ACTIONS TO TAKE:
1: List, in order, the four statements in the text "Chapter 32" that begin with "I'll" or "I will".
2: Does each of these statements agree with the text "Chapter 32"? Reply yes or no for each and quote the words that decide it.
(a) The writer looked through the journal after starting the post.
(b) The writer was 27 when the idea of working abroad was entertained.
(c) The plans mentioned in the journal were about going to UAE.

EXERCISE PASSAGE:
········

Chapter 32

Five years ago, I received my first passport.
I was 27 when I entertained the idea of working abroad and finally accepted the challenge.
There were many reasons why I want to leave... I've shared it several times through the pages of this blogs. All my dreams, my plans, my success, my failures and frustrations.
You've witnessed how Kali emerges; from the dark cloudy night until  the beautiful sunshine kissed my life.

Today. I turned 32.
And I do not know what's with this age that makes me sentimental and emotional...

I browsed my journal before I started this post; there I read that I got my passport on my birthday.

That page is full of dreams. I thank God for the gift - my passport which will pave way to start another chapter of my life. There were positive thoughts about my plans of going to UAE. I'll make it big, I will continue to race... I will focus on my goal. I will be successful in my field...

········

ENTRIES PROVIDED:
TaAsC3O10 [C2/m]
functional: ML-DFT (r2SCAN)
transverse sound speed: 2.2 km/s

Ir4PtGe5 [P4/mmm]
functional: ML-DFT (r2SCAN)
transverse sound speed: 2.1 km/s

SrNiBi [P6_3/mmc]
functional: ML-DFT (r2SCAN)
transverse sound speed: 1.8 km/s

Ba2GaNbO6 [Fm-3m]
functional: ML-DFT (r2SCAN)
transverse sound speed: 3.8 km/s

Sr4Au3Bi [I4/mmm]
functional: ML-DFT (r2SCAN)
transverse sound speed: 1.6 km/s

Na2CaHgF6 [P-1]
functional: ML-DFT (r2SCAN)
transverse sound speed: 2.1 km/s

PdAu3In2 [C2/m]
functional: ML-DFT (r2SCAN)
transverse sound speed: 1.3 km/s

ZnCo6B [Cmcm]
functional: ML-DFT (r2SCAN)
transverse sound speed: 2.9 km/s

In0.9375Ga0.0625As/Zn0.1875Mg0.8125S heterostructure, strained to GaAs (001); ML-HSE06 + SOC (remark: this method failed a lab check); valence band offset of In0.9375Ga0.0625As with respect to Zn0.1875Mg0.8125S 2.5 eV
Sr4Ca2Zr3O12 (P2_1/c), substitutional F on the O site (F_{O}), at the chemical potential limit most favorable to the defect; ML-r2SCAN with HSE06 band edges (remark: further charges may be stable); formation energy (EF = Eg/2) -1.2 eV
Cr (Im-3m), dilute Si solute; ML-r2SCAN meta-GGA; solution enthalpy referenced to the pure solute element -0.5 eV
BaY3Ru (Pmma); ML-r2SCAN meta-GGA; estimated bandgap 0.0 eV
Cs3CeAc3S8 (R-3m), (10-17) surface plane, from the bulk band edges; ML-HSE06 hybrid DFT; ionization potential (IP) 5.1 eV
K2Ba2CaSnHg2Se8 (I-42m), (110) surface plane; ML-r2SCAN meta-GGA; specific surface energy 0.4 J/m2
K3GePo3 (C2/c), Ba in an interstitial position (Ba_{i}); an ML model of the study of a defect (r2SCAN+rVV10, against HSE06's band edges) (remark: further charges may be stable); formation energy of the defect with the Fermi level at mid-gap, under growth conditions that favour it 2.2 eV
Zn2FeCr3O8 (P1), (101) surface plane; ML-r2SCAN meta-GGA; specific surface energy 1.6 J/m2
Cs2CuPu3O12 (P2_1); ML-HSE06 hybrid DFT; ion-clamped dielectric constant 4.3
spinel dilithium molybdate; ML-r2SCANh (remark: without LO-TO splitting); maximum zone-center phonon frequency (no LO-TO splitting) 931 cm^-1
SrCuTiSe3 (Cmcm), (010) surface plane, from the bulk band edges; ML-HSE06 hybrid DFT; ionization potential (IP) 3.2 eV
CaMg2MnS4 (I4/mmm); ML-r2SCAN meta-GGA (remark: without LO-TO splitting); maximum zone-center phonon frequency (no LO-TO splitting) 326 cm^-1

In0.125Al0.375Ga0.5As0.125P0.875/AlxGa1−xP (x = 0.375) interface (substrate: Al0.1875Ga0.8125P(001)) by ML-HSE06+SOC (remark: this method failed a lab check) => hole barrier from the first layer into the second 0.2 eV
MnV2O6 (space group P-1) by ML-r²SCAN+U and HSE06 => electronic permittivity 5.2
amorphous germanium-tellurium-sulfur (31 at.% Ge, 52 at.% Te and 17 at.% S) by ML-HSE06 hybrid DFT (remark: a learned potential made the glass) => predicted gap without tail states 1.4 eV
Tl2InHg2Br6Cl3 (space group P2_1/m) by ML-r²SCAN+rVV10 (remark: without LO-TO splitting) => top optical phonon 288 cm⁻¹
MgBe2P2 (space group P-3m1), (01-11) surface by ML-r2SCAN meta-GGA => surface energy 0.6 J/m²
amorphous arsenic-tellurium (36 at.% As and 64 at.% Te) by ML-HSE06 hybrid DFT (remark: a learned potential made the glass) => predicted gap without tail states 1.3 eV
monolayer BiOBr on RhTe2 by ML-r²SCAN+rVV10 with HSE06 band edges (remark: this method failed a lab check) => electron barrier 0.2 eV
YInN2 (space group P3m1) by ML-HSE06 hybrid DFT => predicted band gap 2.0 eV
Sr2Ba(PO4)2 (space group R-3m) by ML-r2SCAN meta-GGA => mean electron mass 1.1 electron masses
Ca2PtO3 (space group Cm) by ML-HSE06 hybrid DFT => predicted band gap 2.5 eV
Ca5Nb4O15 (space group P-3c1), calcium vacancy hopping, ion charge: 2, path: the easiest by ML-r²SCAN on a learned potential's paths => migration barrier 0.8 eV
C14H13NOS (space group P21) by ML-r²SCAN+rVV10 => hole mass 9 m_e
amorphous tantalum-germanium-selenium (9 at.% Ta, 27 at.% Ge and 64 at.% Se) by ML-r²SCAN with HSE06's shift (remark: a learned potential made the glass; this method failed a lab check) => predicted Tauc gap 1.6 eV
Y3Ir2 (space group R-3), (10-11) surface by ML-RPBE => adsorption energy of N by RPBE -1.1 eV
I-42d CuGaS2(110) on I-42d AgGaS2(110), fit 4 by ML-r²SCAN+rVV10 (remark: this method failed a lab check) => work of separation 1.1 J/m²
MoSn16V15Si31As (space group P1) by ML-r2SCAN meta-GGA => energy of formation -0.1 eV per atom
amorphous iron-cobalt-sodium-boron (60 at.% Fe, 13 at.% Co, 13 at.% Na and 14 at.% B) by ML-r2SCAN meta-GGA (remark: a learned potential made the glass) => formation energy 0.2 eV/atom
Ti10OsSb5 (space group I422), (210) surface by ML-r2SCAN meta-GGA => work function 4.0 eV
Cs2Sc2Te3S (space group P3m1), (Te_Cs + Cs_Te) defect complex, charge: 0 by ML-r2SCAN meta-GGA => energy to exchange two nearby atoms 3.6 eV
La2ScAlO6 (space group R-3) by ML-r2SCAN meta-GGA (remark: without LO-TO splitting) => top optical phonon 737 cm⁻¹
InxGa1−xAs (x = 0.3125)/ZnS1−xTex (x = 0.6875) interface (substrate: GaP0.75Sb0.25(001)) by ML-HSE06+SOC (remark: this method failed a lab check) => hole barrier from the first layer into the second 0.1 eV
Pb (111)/monolayer PdSe2 by ML-r²SCAN+rVV10 => unrelaxed work of separation 0.5 J/m²
Ta3BeGa3Te4Se3 (space group C2), tantalum vacancy (V_Ta) by ML-HSE06 hybrid DFT (remark: further charges may be stable) => transition level above valence band (0/-1) 0.4 eV
Ba solute in Al at 550 K by ML-r2SCAN meta-GGA => free energy of segregation to grain boundaries -2.2 eV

········

PROBLEM SOLUTIONS:
1:
- I'll make it big
- I will continue to race
- I will focus on my goal
- I will be successful in my field

2:
(a) No: "I browsed my journal before I started this post"
(b) Yes: "I was 27 when I entertained the idea of working abroad"
(c) Yes: "my plans of going to UAE"